Raoul the Taxman - February 1990

by Raoul

Como estas ustedes taxpayers? This is the time of year when all Americans begin to prepare for the semi-religious ritual of filing their tax returns. The date of April 15th really does seem to have a religious connotation, sort of like the Jebrews Day of Atonement. So, this seems like a good time to pass some tips your way to help y'all organize your data.

There are many acceptable methods to retain and organize tax materials. Personally, I keep my tax records in a filing cabinet, under shit. The most important thing to be aware of it what to save and how to organize. The following is an example of basic categories:

Reporting Data: This consists of little pieces of paper, very easy to misplace and lose, on which are reported items of income and deductions. Fortunately, they all come at the same time of year -- like now. So keep an envelope or empty tortilla bag handy. We're talking about information items such as: W-2's, mortgage statements, loan interest advices, 1099 forms, etc.. Remember, just because you don't receive a 1099 from a free-lance production client, this does not relieve you of the obligation of reporting the income!

Cancelled Checks: These should be sorted into categories, basic stuff like auto expenses, job supplies, dues and publications (like R.A.P.), contributions, etc.. Whenever possible, try to match up checks for business expenses with the related receipts. For instance, a check to an appliance store for a CD player is not qualified evidence. They also sell microwaves and Nintendo.

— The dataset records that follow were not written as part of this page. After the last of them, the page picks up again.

| 0.2 | 0.000 | 0.544 | 0.001 | 0.002 | 0.082 | 0.006 | 285 | 9.82 |
| 0.4 | 0.001 | 0.787 | 0.002 | 0.005 | 0.114 | 0.010 | 378 | 13.1 |
| 0.6 | 0.003 | 0.686 | 0.003 | 0.011 | 0.094 | 0.009 | 368 | 12.8 |
| 0.8 | 0.004 | 0.495 | 0.003 | 0.015 | 0.063 | 0.007 | 303 | 10.7 |
| 1.0 | 0.005 | 0.437 | 0.003 | 0.022 | 0.049 | 0.007 | 251 | 9.05 |
| 1.2 | 0.005 | 0.467 | 0.003 | 0.029 | 0.044 | 0.009 | 225 | 8.29 |
| 1.4 | 0.004 | 0.468 | 0.003 | 0.036 | 0.037 | 0.010 | 214 | 8.05 |
| 1.6 | 0.004 | 0.501 | 0.003 | 0.046 | 0.037 | 0.011 | 211 | 8.15 |
| 1.8 | 0.004 | 0.473 | 0.003 | 0.050 | 0.034 | 0.010 | 215 | 8.5 |
| 2.0 | 0.005 | 0.511 | 0.005 | 0.062 | 0.036 | 0.010 | 221 | 8.96 |
| 2.2 | 0.005 | 0.495 | 0.006 | 0.066 | 0.037 | 0.009 | 216 | 8.93 |
| 2.4 | 0.004 | 0.373 | 0.006 | 0.055 | 0.028 | 0.006 | 197 | 8.32 |
| 2.6 | 0.004 | 0.328 | 0.007 | 0.053 | 0.025 | 0.005 | 187 | 8.08 |
| 2.8 | 0.006 | 0.339 | 0.009 | 0.060 | 0.030 | 0.005 | 197 | 8.63 |
| 3.0 | 0.007 | 0.362 | 0.013 | 0.068 | 0.035 | 0.005 | 207 | 9.18 |
| 3.2 | 0.007 | 0.321 | 0.014 | 0.065 | 0.030 | 0.004 | 198 | 8.89 |
| 3.4 | 0.006 | 0.254 | 0.013 | 0.055 | 0.024 | 0.003 | 172 | 7.88 |
| 3.6 | 0.006 | 0.214 | 0.017 | 0.049 | 0.020 | 0.002 | 137 | 6.45 |
| 3.8 | 0.006 | 0.116 | 0.022 | 0.024 | 0.010 | 0.002 | 98.6 | 4.81 |
| 4.0 | 0.006 | 0.046 | 0.027 | 0.005 | 0.004 | 0.001 | 71.9 | 3.71 |
| 4.2 | 0.007 | 0.044 | 0.036 | 0.003 | 0.005 | 0.001 | 69.6 | 3.77 |
| 4.4 | 0.008 | 0.057 | 0.052 | 0.002 | 0.008 | 0.001 | 85.1 | 4.69 |
| 4.6 | 0.009 | 0.068 | 0.065 | 0.002 | 0.010 | 0.002 | 109 | 6.04 |
| 4.8 | 0.009 | 0.079 | 0.078 | 0.003 | 0.013 | 0.001 | 144 | 8.01 |
| 5.0 | 0.012 | 0.114 | 0.116 | 0.005 | 0.021 | 0.002 | 195 | 10.8 |
| 5.2 | 0.014 | 0.148 | 0.154 | 0.006 | 0.028 | 0.002 | 249 | 14 |
| 5.4 | 0.012 | 0.172 | 0.186 | 0.006 | 0.034 | 0.002 | 289 | 16.4 |
| 5.6 | 0.009 | 0.193 | 0.215 | 0.006 | 0.039 | 0.002 | 287 | 16.4 |
| 5.8 | 0.004 | 0.147 | 0.166 | 0.005 | 0.029 | 0.002 | 220 | 12.7 |
| 6.0 | 0.001 | 0.047 | 0.053 | 0.002 | 0.008 | 0.001 | 116 | 6.75 |
| 6.2 | 0.000 | 0.005 | 0.006 | 0.000 | 0.001 | 0.000 | 39.3 | 2.31 |
| 8.4 | 0.000 | 0.000 | 0.000 | 0.000 | 0.001 | 0.000 | 103 | 3.96 |
| 8.6 | 0.003 | 0.001 | 0.000 | 0.000 | 0.038 | 0.000 | 438 | 16.8 |
| 8.8 | 0.019 | 0.004 | 0.001 | 0.001 | 0.264 | 0.000 | 1190 | 45.7 |
| 9.0 | 0.043 | 0.013 | 0.004 | 0.002 | 0.674 | 0.000 | 2300 | 88.7 |
| 9.2 | 0.043 | 0.016 | 0.005 | 0.002 | 0.896 | 0.000 | 3880 | 150 |
| 9.4 | 0.026 | 0.015 | 0.003 | 0.002 | 1.556 | 0.000 | 6470 | 250 |
| 9.6 | 0.017 | 0.023 | 0.003 | 0.001 | 3.199 | 0.000 | 9490 | 367 |
| 9.8 | 0.010 | 0.044 | 0.004 | 0.002 | 3.520 | 0.000 | 11200 | 433 |
| 10.0 | 0.007 | 0.090 | 0.007 | 0.004 | 3.335 | 0.000 | 10900 | 423 |
| 10.2 | 0.005 | 0.121 | 0.010 | 0.003 | 2.994 | 0.000 | 8870 | 344 |
| 10.4 | 0.002 | 0.072 | 0.005 | 0.001 | 1.468 | 0.000 | 5430 | 210 |
| 10.6 | 0.000 | 0.013 | 0.001 | 0.000 | 0.236 | 0.000 | 2230 | 86.4 |
| 10.8 | 0.000 | 0.001 | 0.000 | 0.000 | 0.009 | 0.000 | 570 | 22.1 |
| 17.2 | 0.002 | 0.000 | 0.000 | 0.000 | 0.000 | 0.000 | 73.3 | 1.73 |
| 17.4 | 0.068 | 0.000 | 0.000 | 0.001 | 0.004 | 0.001 | 308 | 7.31 |
| 17.6 | 0.514 | 0.000 | 0.001 | 0.012 | 0.035 | 0.005 | 776 | 18.5 |
| 17.8 | 1.179 | 0.000 | 0.006 | 0.029 | 0.082 | 0.008 | 1220 | 29.3 |
| 18.0 | 1.111 | 0.000 | 0.017 | 0.027 | 0.074 | 0.005 | 1270 | 30.5 |
| 18.2 | 0.683 | 0.000 | 0.025 | 0.015 | 0.036 | 0.002 | 942 | 22.8 |
| 18.4 | 0.364 | 0.000 | 0.024 | 0.007 | 0.011 | 0.001 | 552 | 13.4 |
| 18.6 | 0.169 | 0.000 | 0.015 | 0.002 | 0.003 | 0.000 | 271 | 6.57 |
| 18.8 | 0.050 | 0.000 | 0.005 | 0.000 | 0.000 | 0.000 | 109 | 2.65 |
| 19.0 | 0.006 | 0.000 | 0.001 | 0.000 | 0.000 | 0.000 | 32.7 | 0.798 |

The peaks at 1.5 keV are below. A peak's place in LAK is the energy that has the same share of the electrons above it.

| Phase | Binding energy (eV) | In LAK (eV) | Height (b/eV per atom) | Made of |
| --- | --- | --- | --- | --- |
| Tl2O3 | 0.5 ± <0.1 | 0.5 | 385 | Tl d 83%, O p 14% |
| Tl2O3 | 5.5 ± 0.1 | 5.4 | 295 | Tl s 51%, Tl d 39% |
| Tl2O3 | 9.9 ± 0.1 | 10.0 | 11300 | Tl d 100% |
| Tl2O3 | 17.9 ± 0.5 | 18.4 | 1300 | O s 81%, Tl d 17% |

### Au, a competing phase

In r²SCAN, on a 16×16×16 mesh, the Fermi level is at 8.4047 eV. The settings and the last cycles are below, and then, as a sample of VASP's projections, those of the highest filled band at the first k-point. The atoms are 1 Au, in that order.

```
ENCUT = 500
ISMEAR = 0
SIGMA = 0.1
METAGGA = R2SCAN
LORBIT = 1
RWIGS = 1.36

       N       E                     dE             d eps       ncg     rms          rms(c)
DAV:   6    -0.498871970980E+02   -0.29542E-05   -0.63013E-07  5930   0.192E-02    0.152E-03
DAV:   7    -0.498871971951E+02   -0.97067E-07   -0.12618E-07  3438   0.574E-03
   1 F= -.49887197E+02 E0= -.49886600E+02  d E =-.119536E-02

band    10 # energy    5.03746413 # occ.  2.00000000
ion      s     py     pz     px    dxy    dyz    dz2    dxz  x2-y2  fy3x2   fxyz   fyz2    fz3   fxz2   fzx2    fx3    tot
    1  0.000  0.000  0.000  0.000  0.000  0.000  0.922  0.000  0.011  0.000  0.000  0.000  0.000  0.000  0.000  0.000  0.933
```

In LAK, on a 16×16×16 mesh, the Fermi level is at 8.8358 eV. The settings and the last cycles are below, and then, as a sample of VASP's projections, those of the highest filled band at the first k-point. The atoms are 1 Au, in that order.

```
ENCUT = 500
ISMEAR = 0
SIGMA = 0.1
METAGGA = LAK
LORBIT = 1
RWIGS = 1.36

       N       E                     dE             d eps       ncg     rms          rms(c)
DAV:   6     0.565319766975E+02   -0.15720E-04   -0.30006E-05  7826   0.779E-02    0.438E-03
DAV:   7     0.565319768091E+02    0.11156E-06   -0.20762E-07  3802   0.164E-02
   1 F= 0.56531977E+02 E0= 0.56532601E+02  d E =-.124794E-02

band    10 # energy    5.32888820 # occ.  2.00000000
ion      s     py     pz     px    dxy    dyz    dz2    dxz  x2-y2  fy3x2   fxyz   fyz2    fz3   fxz2   fzx2    fx3    tot
    1  0.000  0.000  0.000  0.000  0.000  0.000  0.934  0.000  0.000  0.000  0.000  0.000  0.000  0.000  0.000  0.000  0.934
```

The filled states of r²SCAN, per eV and atom, summed from VASP's projections with a Gaussian of standard deviation 0.15 eV, and the two spectra in barns per eV and atom, are below. Rows with next to no filled states are left out.

| Binding energy (eV) | Au s | Au p | Au d | Au f | At 1.5 keV | At 6 keV |
| --- | --- | --- | --- | --- | --- | --- |
| -0.4 | 0.000 | 0.000 | 0.001 | 0.000 | 30.7 | 1.31 |
| -0.2 | 0.004 | 0.003 | 0.014 | 0.000 | 118 | 5.04 |
| 0.0 | 0.022 | 0.018 | 0.077 | 0.000 | 286 | 12.2 |
| 0.2 | 0.049 | 0.044 | 0.183 | 0.001 | 437 | 18.7 |
| 0.4 | 0.044 | 0.042 | 0.156 | 0.001 | 435 | 18.6 |
| 0.6 | 0.021 | 0.024 | 0.072 | 0.001 | 339 | 14.5 |
| 0.8 | 0.014 | 0.013 | 0.058 | 0.000 | 346 | 14.4 |
| 1.0 | 0.032 | 0.022 | 0.167 | 0.001 | 511 | 20.7 |
| 1.2 | 0.046 | 0.028 | 0.290 | 0.001 | 647 | 25.9 |
| 1.4 | 0.027 | 0.021 | 0.193 | 0.000 | 672 | 26.4 |
| 1.6 | 0.009 | 0.010 | 0.121 | 0.000 | 1010 | 38.3 |
| 1.8 | 0.011 | 0.009 | 0.552 | 0.001 | 2240 | 83.3 |
| 2.0 | 0.028 | 0.019 | 1.650 | 0.003 | 4070 | 151 |
| 2.2 | 0.022 | 0.017 | 2.299 | 0.004 | 5300 | 195 |
| 2.4 | 0.009 | 0.013 | 1.968 | 0.005 | 5320 | 196 |
| 2.6 | 0.008 | 0.017 | 1.671 | 0.005 | 4750 | 175 |
| 2.8 | 0.011 | 0.020 | 1.398 | 0.005 | 4360 | 161 |
| 3.0 | 0.017 | 0.028 | 1.611 | 0.007 | 4360 | 161 |
| 3.2 | 0.017 | 0.032 | 1.552 | 0.006 | 4540 | 168 |
| 3.4 | 0.021 | 0.039 | 1.767 | 0.008 | 4740 | 176 |
| 3.6 | 0.019 | 0.038 | 1.814 | 0.008 | 4700 | 174 |
| 3.8 | 0.014 | 0.038 | 1.477 | 0.006 | 4400 | 164 |
| 4.0 | 0.023 | 0.050 | 1.419 | 0.006 | 4310 | 161 |
| 4.2 | 0.036 | 0.058 | 1.544 | 0.006 | 4730 | 177 |
| 4.4 | 0.033 | 0.064 | 2.048 | 0.007 | 5460 | 203 |
| 4.6 | 0.031 | 0.062 | 2.290 | 0.007 | 5820 | 217 |
| 4.8 | 0.038 | 0.060 | 1.992 | 0.006 | 5520 | 206 |
| 5.0 | 0.033 | 0.050 | 1.682 | 0.006 | 4950 | 184 |
| 5.2 | 0.022 | 0.045 | 1.590 | 0.006 | 4490 | 167 |
| 5.4 | 0.016 | 0.048 | 1.501 | 0.005 | 4070 | 152 |
| 5.6 | 0.015 | 0.046 | 1.261 | 0.004 | 3600 | 134 |
| 5.8 | 0.022 | 0.039 | 1.060 | 0.003 | 3230 | 121 |
| 6.0 | 0.039 | 0.034 | 1.058 | 0.003 | 3160 | 119 |
| 6.2 | 0.070 | 0.033 | 1.172 | 0.003 | 3310 | 125 |
| 6.4 | 0.112 | 0.035 | 1.261 | 0.003 | 3420 | 131 |
| 6.6 | 0.145 | 0.033 | 1.204 | 0.003 | 3220 | 124 |
| 6.8 | 0.166 | 0.031 | 0.939 | 0.002 | 2640 | 103 |
| 7.0 | 0.162 | 0.025 | 0.560 | 0.001 | 1860 | 74.8 |
| 7.2 | 0.150 | 0.020 | 0.331 | 0.001 | 1170 | 48.9 |
| 7.4 | 0.112 | 0.013 | 0.168 | 0.000 | 677 | 29.7 |
| 7.6 | 0.096 | 0.012 | 0.063 | 0.000 | 363 | 17.3 |
| 7.8 | 0.080 | 0.010 | 0.026 | 0.000 | 193 | 10.3 |
| 8.0 | 0.052 | 0.006 | 0.010 | 0.000 | 114 | 6.82 |
| 8.2 | 0.060 | 0.006 | 0.008 | 0.000 | 83.1 | 5.41 |
| 8.4 | 0.058 | 0.005 | 0.005 | 0.000 | 67.5 | 4.6 |
| 8.6 | 0.040 | 0.003 | 0.002 | 0.000 | 53.8 | 3.8 |
| 8.8 | 0.042 | 0.003 | 0.001 | 0.000 | 44.6 | 3.25 |
| 9.0 | 0.040 | 0.002 | 0.001 | 0.000 | 37.7 | 2.8 |
| 9.2 | 0.028 | 0.001 | 0.000 | 0.000 | 30.3 | 2.29 |
| 9.4 | 0.027 | 0.001 | 0.000 | 0.000 | 23.4 | 1.78 |
| 9.6 | 0.017 | 0.000 | 0.000 | 0.000 | 16.1 | 1.24 |

The peaks at 1.5 keV are below. A peak's place in LAK is the energy that has the same share of the electrons above it.

| Phase | Binding energy (eV) | In LAK (eV) | Height (b/eV per atom) | Made of |
| --- | --- | --- | --- | --- |
| Au | 2.3 ± 0.1 | 2.4 | 5440 | Au d 99% |
| Au | 3.5 ± 0.1 | 3.6 | 4770 | Au d 99% |
| Au | 4.6 ± 0.1 | 4.7 | 5820 | Au d 98% |

The valence photoemission of KTlV6Ag2Au2O18 (F1) in r²SCAN without spin–orbit coupling, by orbital at two photon energies, and beside its competing phases. Each crystal's energies are counted from its own valence top, or Fermi level if it has no gap, and lines are drawn 0.6 eV wide. The first two panels are scaled to the upper band, so a deeper peak may run off them.

### Wall times

Each is the whole time from the start to the converged result. Like runs can differ several times over from one machine to another.

```
VASP, r²SCAN, valence states, KTlV6Ag2Au2O18 (F1-3), 60 atoms, 500 eV, 4×3×3 k-points: 85.6 min on 16 virtual CPU cores (Intel(R) Xeon(R) Processor)
VASP, LAK, valence states, KTlV6Ag2Au2O18 (F1-3), 60 atoms, 500 eV, 4×3×3 k-points: 95.5 min on 16 virtual CPU cores (AMD EPYC)
VASP, r²SCAN, valence states, KTlV6Ag2Au2O18 (F1-1), 60 atoms, 500 eV, 4×3×3 k-points: 69.3 min on 16 virtual CPU cores (AMD EPYC)
VASP, LAK, valence states, KTlV6Ag2Au2O18 (F1-1), 60 atoms, 500 eV, 4×3×3 k-points: 61.9 min on 16 virtual CPU cores (AMD EPYC)
VASP, r²SCAN, valence states, KV3O8, 24 atoms, 500 eV, 6×4×4 k-points: 9.1 min on 16 virtual CPU cores (Intel(R) Xeon(R) Processor)
VASP, LAK, valence states, KV3O8, 24 atoms, 500 eV, 6×4×4 k-points: 8.3 min on 16 virtual CPU cores (AMD EPYC)
VASP, r²SCAN, valence states, VAgO3, 20 atoms, 500 eV, 8×4×3 k-points: 6.0 min on 16 virtual CPU cores (AMD EPYC)
VASP, LAK, valence states, VAgO3, 20 atoms, 500 eV, 8×4×3 k-points: 10.4 min on 16 virtual CPU cores (AMD EPYC)
VASP, r²SCAN, valence states, V3AgO8, 24 atoms, 500 eV, 8×4×3 k-points: 8.3 min on 16 virtual CPU cores (Intel(R) Xeon(R) Processor)
VASP, LAK, valence states, V3AgO8, 24 atoms, 500 eV, 8×4×3 k-points: 14.8 min on 16 virtual CPU cores (AMD EPYC)
VASP, r²SCAN, valence states, Tl2O3, 40 atoms, 500 eV, 5×5×5 k-points: 9.4 min on 16 virtual CPU cores (Intel(R) Xeon(R) Processor @ 2.80GHz)
VASP, LAK, valence states, Tl2O3, 40 atoms, 500 eV, 5×5×5 k-points: 6.6 min on 16 virtual CPU cores (AMD EPYC)
VASP, r²SCAN, valence states, Au, 1 atoms, 500 eV, 16×16×16 k-points: 0.32 min on 16 virtual CPU cores (Intel(R) Xeon(R) Processor @ 2.80GHz)
VASP, LAK, valence states, Au, 1 atoms, 500 eV, 16×16×16 k-points: 0.23 min on 16 virtual CPU cores (AMD EPYC)
```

Credit Cards: When you use that plastic, they give you a stupid little piece of tissue paper that is practically impossible to keep from disappearing. The fact that they are useful for other purposes doesn't help either. For instance, on occasion, and in a pinch, I have twisted up a Florida Bomber with them...once or twice. But fortunately, every month they send you a recap of your monthly charges and account activity. Never trash those! The monthly credit card summaries represent a nice, little, chronological recap of expenses.

Business Diary: Anyone who has client contact and uses their ride in business should be keeping a diary. Unlike your amigo Raoul, who for most of his adult life has been trying to cover his tracks, you should be leaving tracks of your business activities. Not only is a diary required by the federales in an audit, but it can be an excellent business aid. Your diary should be a record of what you did, where you went, who you saw, and how many pesos you spent. It should contain your beginning and end-of-year odometer readings for the vehicle you use in business (which is important when calculating business use percentage of auto expenses). If you haven't been keeping one, start now. Raoul says, "You'll be glad you did."

To summarize, when you are finished assembling all this crap and are reviewing it, you should have a pretty good idea of what your year was all about, which is exactly what your tax return is supposed to be: A summary of your financial year. Good preparation is the key to helping you re-familiarize yourself with the previous year and filling in the blanks. This process honestly can be boring and tedious, so to spice it up I suggest you spread all this junk out on the floor, get a bottle of tequila (or whatever dulls your per-sonal pain), your spouse or significant other, and get naked...but start early! Good luck!

Well, Raoul promised, so here it is: RAOUL'S TAX TIP OF THE DECADE

Directly from the Research Institute of America, Inc., Complete Analysis of the 1986 Tax Reform Act (El Stinko Grande):

1986 Act: Code Section 1709(a): The 1986 Act exempts income derived directly from the sale of reindeer and reindeer products from federal income tax.

Do you love it? And they said there were no more loopholes! So, if you have a nice size yard and can stand the smell, go for it!